11 U.S.C. § 362(a)(7).

Therefore, even though a creditor has a right to setoff, it is prevented from enforcing such right until the bankruptcy court grants permission to do so. The announced practice of the bankruptcy court in Dayton is to require a creditor to file a motion for relief from the automatic stay if the creditor wishes to place a temporary “administrative freeze” upon a debtor’s funds deposited with the creditor until the court determines the creditor’s rights in such funds. Figgers v. Dayton Power & Light Employees Federal Credit Union (In re Figgers), 121 B.R. 772 (Bankr.S.D.Ohio 1990); Homan v.

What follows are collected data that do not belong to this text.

Y6PdTe5 (space group C2/m) | ML-r2SCAN+rVV10 | transverse acoustic velocity 2.36 km s⁻¹
Gd4SiO8 (space group Pnma) | ML-r2SCAN | transverse acoustic velocity 2.67 km s⁻¹
LaRu2SAs (space group Cmcm) | ML-r2SCAN | transverse acoustic velocity 2.74 km s⁻¹
Sr2YAgSe4 (space group P2/m) | ML-r2SCAN+rVV10 | transverse acoustic velocity 2.25 km s⁻¹
K2Cu2HfS4 (space group C2/m) | ML-r2SCAN | transverse acoustic velocity 2.44 km s⁻¹
Si5In4Al (space group P4/mmm) | ML-r2SCAN | transverse acoustic velocity 2.33 km s⁻¹
MgMnPd6 (space group P4/mmm) | ML-r2SCAN | transverse acoustic velocity 2.20 km s⁻¹
Mg2Mn3O8 (space group C2/m) | ML-r2SCAN | transverse acoustic velocity 3.93 km s⁻¹
HoNi9In2 (space group P4/mbm) | ML-r2SCAN | transverse acoustic velocity 2.70 km s⁻¹
Ru6CuGa5 (space group Cmmm) | ML-r2SCAN | transverse acoustic velocity 3.07 km s⁻¹
KMnPt (space group Iba2) | ML-r2SCAN+rVV10 | transverse acoustic velocity 1.66 km s⁻¹
Ba3Mn2Co2O12 (space group P1) | ML-r2SCAN+U | transverse acoustic velocity 2.85 km s⁻¹
Sc2Hf5O13 (space group Pc) | ML-r2SCAN+rVV10 | transverse acoustic velocity 3.37 km s⁻¹
CaAuAl6 (space group P4/mmm) | ML-r2SCAN | transverse acoustic velocity 3.20 km s⁻¹
Ca4La3Ni4Ge6Ir4 (space group P4/mmm) | ML-r2SCAN | transverse acoustic velocity 2.41 km s⁻¹
Ba2Y3Ga2Sn2 (space group P21/c) | ML-r2SCAN | transverse acoustic velocity 2.15 km s⁻¹
Ra2NiPtO6 (space group P-3m1) | ML-r2SCAN+U+rVV10 | transverse acoustic velocity 1.91 km s⁻¹
C6H6TiNO4 (space group P21/c) | ML-r2SCAN+rVV10 | transverse acoustic velocity 2.35 km s⁻¹
WRh (space group C2221) | ML-r2SCAN | transverse acoustic velocity 3.01 km s⁻¹
CdNi3B4O10 (space group P1) | ML-r2SCAN+U | transverse acoustic velocity 3.45 km s⁻¹
Rh10H12ZnN4O4 (space group P-1) | ML-r2SCAN+rVV10 | transverse acoustic velocity 2.70 km s⁻¹
N7H5SrO7Al (space group P-1) | ML-r2SCAN+rVV10 | transverse acoustic velocity 2.49 km s⁻¹
Sc3TiZn11Fe2Ag5 (space group I4/mmm) | ML-r2SCAN | transverse acoustic velocity 2.27 km s⁻¹
C10H8Br2O (space group P-1) | ML-r2SCAN+rVV10 | transverse acoustic velocity 1.64 km s⁻¹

Kemba Cincinnati Credit Union (In re Homan), 116 B.R. 595 (Bankr.S.D.Ohio 1990):

[T]his court determines that, if the financial institution wishes to place an administrative freeze or a hold on a chapter 13 debtor’s funds on deposit, simultaneous with any such proposed exercise of control over the debtor’s funds, the Code requires the financial institution to seek a judicial determination of the relative rights of the parties with respect to the funds and an immediate order from the Bankruptcy Court modifying or conditioning the stay to permit the financial institution to freeze or hold the funds pending the court’s resolution of the issues presented. In re Homan, 116 B.R.